Supreme Court Seems Open to Limiting Federal Regulation of Water Pollution

Supreme Court Seems Open to Limiting Federal Regulation of Water Pollution
The Supreme Court building in Washington on Sept. 22, 2017. Samira Bouaou/The Epoch Times
Matthew Vadum
Updated:

WASHINGTON—The Supreme Court seemed inclined during oral arguments Nov. 6 in a dispute over wastewater disposal in Hawaii to reverse new powers to regulate pollution granted in a recent court decision, and also appeared open to reining in some of the regulatory stances of the Obama-era Environmental Protection Agency (EPA).

Recent court decisions have limited federal environmental law.

The Supreme Court previously reined in the Clean Air Act in Utility Air Regulatory Group v. EPA, because the EPA improperly expanded federal jurisdiction to “millions” of sources that formerly didn’t require permits under the statute.

Taking a cue from the Supreme Court, the 9th Circuit Court of Appeals in July vacated the conviction of Joseph D. Robertson, who languished in prison for a year and a half for digging fire protective ponds near his Montana home without federal permits. Federal regulators had claimed that Robertson interfered with “navigable water”—a small ditch with a trickle of water—when he dug the ponds and that his actions violated the Clean Water Act.
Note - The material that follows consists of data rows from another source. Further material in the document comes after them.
Computed values

crystal	symmetry	system	functional	remark	result
niobium diarsenide (NbAs₂)	C2/m, monoclinic	As-site Li (Li_As) (8-fold site), substituted fraction x = 1/24	TM	doubtful: it includes the strain energy of another functional's geometry	substitution energy E_sub 2.47 eV
BaTiO3	Amm2	As substituting for O (next to 2 Ti), 1 in 24	LDA	-	net spin magnetization integrated over the cell 1.001 μ_B; highest spin moment of any atom 0.324 μ_B
Sc₆Ge₂PS₃	P1̄, triclinic	S-site I (I_S) (site 2 of 2), substituted fraction x = 1/9	optPBE-vdW	-	D(E) averaged from about 0.4 eV below to about 0.4 eV above EF 0.298 states/eV per atom
chalcopyrite cadmium silicon diphosphide	-	Cd-site Ge (Ge_Cd), substituted fraction x = 1/10	SCAN+rVV10	doubtful: it includes the strain energy of another functional's geometry	substitution energy E_sub 1.89 eV
SrH₄N₂	Fddd, orthorhombic	Sr-site Lu (Lu_Sr), substituted fraction x = 1/4	r²SCAN	doubtful	net spin magnetization integrated over the cell 0.310 μ_B; highest spin moment of any atom 0.010 μ_B
intermetallic Fe₅Ni₄	I4/mmm, tetragonal	Fe-site Co (Co_Fe) (next to 4 Fe and 8 Ni), substituted fraction x = 1/15	r²SCAN	-	substitution energy E_sub -0.27 eV
ordered AlP₀.₅As₀.₅	I4̄2d, tetragonal	-	B3PW91	-	calculated band-gap energy 2.61 eV
cesium indium bismuth iodide Cs₂InBiI₆	R3̄, rhombohedral	Bi-site Sn (Sn_Bi), substituted fraction x = 1/4	HSE06	doubtful: it includes the strain energy of another functional's geometry	substitution energy E_sub 0.01 eV
intermetallic Fe₃Co₄	R3̄m, rhombohedral	Co-site Ni (Ni_Co) (site 2 of 2), substituted fraction x = 1/16	HSE06	-	D(E) averaged from about 0.4 eV below to about 0.4 eV above EF 0.250 states/eV per atom; spin polarization near EF -18.44 %; net spin magnetization integrated over the cell 65.97 μ_B; highest spin moment of any atom 3.324 μ_B
intermetallic MgCoGa₂	-	(010) surface slab, approximately 7 Å thick, indexed in the unit cell of the ordered structure	r²SCAN	-	D(E) averaged from about 0.2 eV below to about 0.2 eV above EF 0.593 states/eV per atom
gold aluminum sulfide AuAlS₂	P4₂/m, tetragonal	(101) surface plane, thickness t = 16.7 Å	r²SCAN	-	surface energy 0.40 J/m²
(101̄0)-oriented intermetallic Rh₂Ni surface	P3̄m1, trigonal	thickness t = 4.6 Å	HSE06	-	calculated band-gap energy 0.00 eV
copper zinc iodide Cu₂ZnI₄	I4̄2m, tetragonal	(101) surface plane, thickness t = 15.9 Å	HSE06	-	avg. NN distance rNN 2.596 Å; distance between the top and bottom atomic planes of the slab 15.16 Å; minimum interatomic distance 2.535 Å
intermetallic Ta₄Rh₅In	P4/mmm, tetragonal	-	MS0	-	D(E) averaged from about 0.2 eV below to about 0.2 eV above EF 0.704 states/eV per atom
Sc4PtNi3	R-3m	(11-20) surface, 11.2 Å film	HSE06	doubtful: it includes the strain energy of another functional's geometry	surface energy 1.35 J/m²
SnSSe	C2/c, monoclinic	2D sheet, 2-layer	LDA	-	E_vac − E_VBM 6.49 eV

These decisions also weaken the power of the administrative state, and the Hawaii case is one of several pending before the Supreme Court that the justices could use as a vehicle to further tear away at the legal underpinnings of the modern administrative state.

Executive agencies are sometimes referred to as the “fourth branch” of the federal government in the United States; critics say officials in the administrative state are unaccountable to voters. Unelected bureaucrats are said to usurp the functions of the executive, legislative, and judicial branches, and critics say the agencies of the Obama administration, in particular, were prolific and bold in their regulatory overreach.
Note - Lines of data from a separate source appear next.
r2SCAN+rVV10 run on stibnite antimony trisulfide, Be_Sb (5-fold site), site fraction 1/16 (remark: doubtful: a label or description may not fit the structure that was computed) finished: mean distance from the doped site to its 5 nearest neighbours = 2.477 Å
DFT (r2SCAN) run on β-mercury tetraborate, Al_Hg, site fraction 1/4 (remark: doubtful: the result may have an error that comes from the set-up or the analysis) finished: mean distance from the doped site to its 5 nearest neighbours = 1.967 Å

Calculations on Ti2Ru4Ni2B in I4/mmm with LDA yield a N(E) within ~0.2 eV of E$_F$ of 0.564 states/eV per atom.
With HSE06, we obtain for BaHfSb2O8 in C2/m (+1.5% biaxial strain in the (001) plane) a calculated E$_g$ of 4.25 eV.
With vdW-DF2, we obtain for SeF6 in Im-3m (at 6 GPa) a mean atomic volume of 13.3 Å³/atom.
With PBEsol+DMFT, we obtain for Ti$_2$Co$_4$GaAl in #123 (ordering with P4/mmm symmetry, 100% of pairs unlike) a largest paramagnetic-state d-shell local moment at long times of 0.361 μB, a largest instantaneous d-shell moment m$_{inst}$ of 1.581 μB and a QP mass enhancement of 1.688.
With r²SCAN, we obtain for HfTiRh$_6$ in #123 (+1.2% equibiaxial strain in (001)) an out-of-plane strain normal to (001) of -1.182 %.
Calculations on NpAl$_2$ in #227 with HSE06 yield a N(E) within ~0.2 eV of E$_F$ of 0.406 states/eV per atom, a spin polarization around the Fermi energy of 5.29 % and a maximum spin magnetic moment on a single atom of 3.874 μB. When NpAl2 (Fd-3m) is measured, the ordered moment is 1.52 μB (polycrystal, for Np, 237Np Mössbauer hyperfine field).
With PBEsol+DMFT, we obtain for CrNbN2 in Cm a largest paramagnetic-state d-shell local moment at long times of 2.593 μB and a largest instantaneous d-shell moment m$_{inst}$ of 2.872 μB.
Calculations on C$_{20}$H$_8$O$_2$ in #14 with LDA yield a calculated E$_g$ of 1.92 eV.
Calculations on B$_3$AlP$_3$As in #25 with GFN1-xTB (tight binding) yield an elastic-constant Debye temperature T$_D$ of 649.9 K.
With CAM-B3LYP, we obtain for wurtzite-derived beta-copper(I) gallium oxide (-1.6% strain applied along the [001] axis) a threshold energy for strong absorption (10 per micrometer) of 4.590 eV, a R at 589 nm of 9.558 %, a n(589 nm) of 1.895, an extinction coefficient at 589 nm of 0.000, a n(193 nm) of 2.062 and an extinction coefficient at 193 nm of 0.447.
With r2SCAN+rVV10, we obtain for InAlWO6 in P-31c a hole effective mass m$_h$* harmonically averaged over directions of 1.736 m_0.
Calculations on TaRu7 in Fm-3m with r²SCAN yield a N(E) within ~0.2 eV of E$_F$ of 0.940 states/eV per atom.
Calculations on Hf$_4$ZrSnN$_8$ in #38 (+2.4% strain applied along the [010] axis) with r²SCAN yield a mean atomic volume of 12.2 Å³/atom.
With LDA, we obtain for Zr$_8$Co$_3$Cu in #21 (+1% equibiaxial strain in (010)) a N(E) within ~0.4 eV of E$_F$ of 1.240 states/eV per atom.
Calculations on Sr2Pd4As3 in I-4m2 (+0.5% biaxial strain in the (001) plane) with r²SCAN yield a N(E) within ~0.2 eV of E$_F$ of 0.383 states/eV per atom, an energy relative to the unstrained structure of 0.301 meV/atom and a direction-averaged in-plane stress σ$_{ip}$ (positive for tension) of 0.676 GPa.
Calculations on RuCo3NiAg3 in P1 (P1 order with 53% unlike pairs) with r²SCAN yield a N(E) within ~0.4 eV of E$_F$ of 0.787 states/eV per atom, a spin polarization around the Fermi energy of -57.08 % and a maximum spin magnetic moment on a single atom of 2.076 μB.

Congress, they say, is supposed to make the laws of the land, but lawmakers have steadily ceded that body’s constitutional powers to the administrative state, to the overall detriment of society.
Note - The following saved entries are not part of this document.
Simulation summary

At the r2SCAN+rVV10 level, KCo2Se2 (space group I4/mmm) shows a formation energy per atom of -0.60 eV/atom.
At the r²SCAN level, UZr3C4 (space group Pm-3m, no. 221) shows a formation energy per atom of -0.79 eV/atom.
According to HSE06+D3, ZrSe2S (space group P21/m) has a formation energy per atom of -1.29 eV/atom.
According to r²SCAN, Na2BaFeH6 (space group F-43m, no. 216) has a formation energy per atom of -0.35 eV/atom.
According to r2SCAN+rVV10, AgScS2 (space group P6_3mc, no. 186) has a formation energy per atom of -1.43 eV/atom.
At the r²SCAN level, LiAgMgS2 (space group P3m1, no. 156) shows a formation energy per atom of -1.09 eV/atom.
At the r²SCAN level, Pd2SbTe (space group P-6m2, no. 187) shows a formation energy per atom of -0.40 eV/atom.
According to r2SCAN+rVV10, RbKF6 (space group I422) has a formation energy per atom of -1.59 eV/atom.
At the r2SCAN+rVV10 level, NbAuAl (space group P63/mmc) shows a formation energy per atom of -0.32 eV/atom.
According to r2SCAN+rVV10, Na2Ti3S6 (space group R-3, no. 148) has a formation energy per atom of -1.61 eV/atom.
At the r²SCAN level, TbTa4C5 (space group R-3m, no. 166) shows a formation energy per atom of -0.66 eV/atom.
According to r²SCAN, LiIO2F2 (space group Pnna, no. 52) has a formation energy per atom of -1.51 eV/atom.
At the r²SCAN level, ScTiMo2C4 (space group R-3m, no. 166) shows a formation energy per atom of -0.48 eV/atom.
At the r²SCAN level, TbCdBiTe (space group P3m1) shows a formation energy per atom of -0.83 eV/atom.
At the r²SCAN level, Mn2RhPd (space group Fm-3m, no. 225) shows a formation energy per atom of -0.46 eV/atom.
According to r2SCAN+D4, TeCl6 (space group R-3, no. 148) has a formation energy per atom of -0.58 eV/atom.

In the case at hand, officials in Maui County, Hawaii, are appealing a novel Feb. 1, 2018, interpretation of the Clean Water Act by the 9th Circuit Court of Appeals that gave the EPA sweeping new powers to regulate pollution that travels through groundwater. Regulating pollution such as discharges from septic tanks has generally been left to state and local governments.

The 9th Circuit Court of Appeals sided with environmentalists who accused the county of violating the Clean Water Act by injecting wastewater underground, to eventually find its way into the ocean waters that surround the state. That court determined that the federal law applied to so-called point sources, meaning, “any discernible, confined and discrete conveyance” including pipes, ditches, channels, tunnels, conduits, and wells.

In oral arguments, county lawyer Elbert Lin and U.S. Deputy Solicitor General Malcolm Stewart argued that the polluted water in dispute came from a more spread-out territory, known in law as a nonpoint source, instead of from any specific point source. Nonpoint sources are usually regulated by the states.

“This case is not about whether the releases from Maui’s underground injection well should be regulated at all, but how,” Lin said in court.

“They are already regulated under several existing state and federal environmental programs, including the Clean Water Act’s nonpoint source program. But is a Clean Water Act point source permit also required? The question is where the line falls between the Clean Water Act’s federal point source program and its state law nonpoint source program.”

The justices seemed particularly skeptical of the arguments offered by David Henkin, a Honolulu-based staff attorney at Earthjustice, a left-wing public interest law firm that specializes in environmental cases. The firm represents Hawaii Wildlife Fund, Sierra Club-Maui Group, Surfrider Foundation, and West Maui Preservation Association in the legal proceeding.

Henkin argued the 9th Circuit ruling didn’t introduce novel legal principles.

“For three decades, EPA interpreted the Clean Water Act prohibition this [expansive] way. In all that time, the parade of horribles petitioner imagines never happened because applying the prohibition isn’t nearly as complicated as petitioner suggests.”

Although Justice Elena Kagan seemed sympathetic to the environmentalist position, Chief Justice John Roberts, along with Justices Samuel Alito and Stephen Breyer, peppered Henkin with questions about where the federal government’s power to regulate wastewater ends.

“What concerns me is whether there is any limiting principle that can be found in the text and is workable and does not lead to absurd results,” Alito said.

If the 9th Circuit decision stands, “every homeowner with a septic tank could be subject to harsh treatment from agency bureaucrats,” Damien Schiff of the Pacific Legal Foundation, which filed a friend-of-the-court brief in the case, said previously.

“Congress has never asked federal agencies to regulate all pollution everywhere in the country,” Schiff said, adding that the scope of the Clean Water Act “has been a contentious and controversial issue for decades.”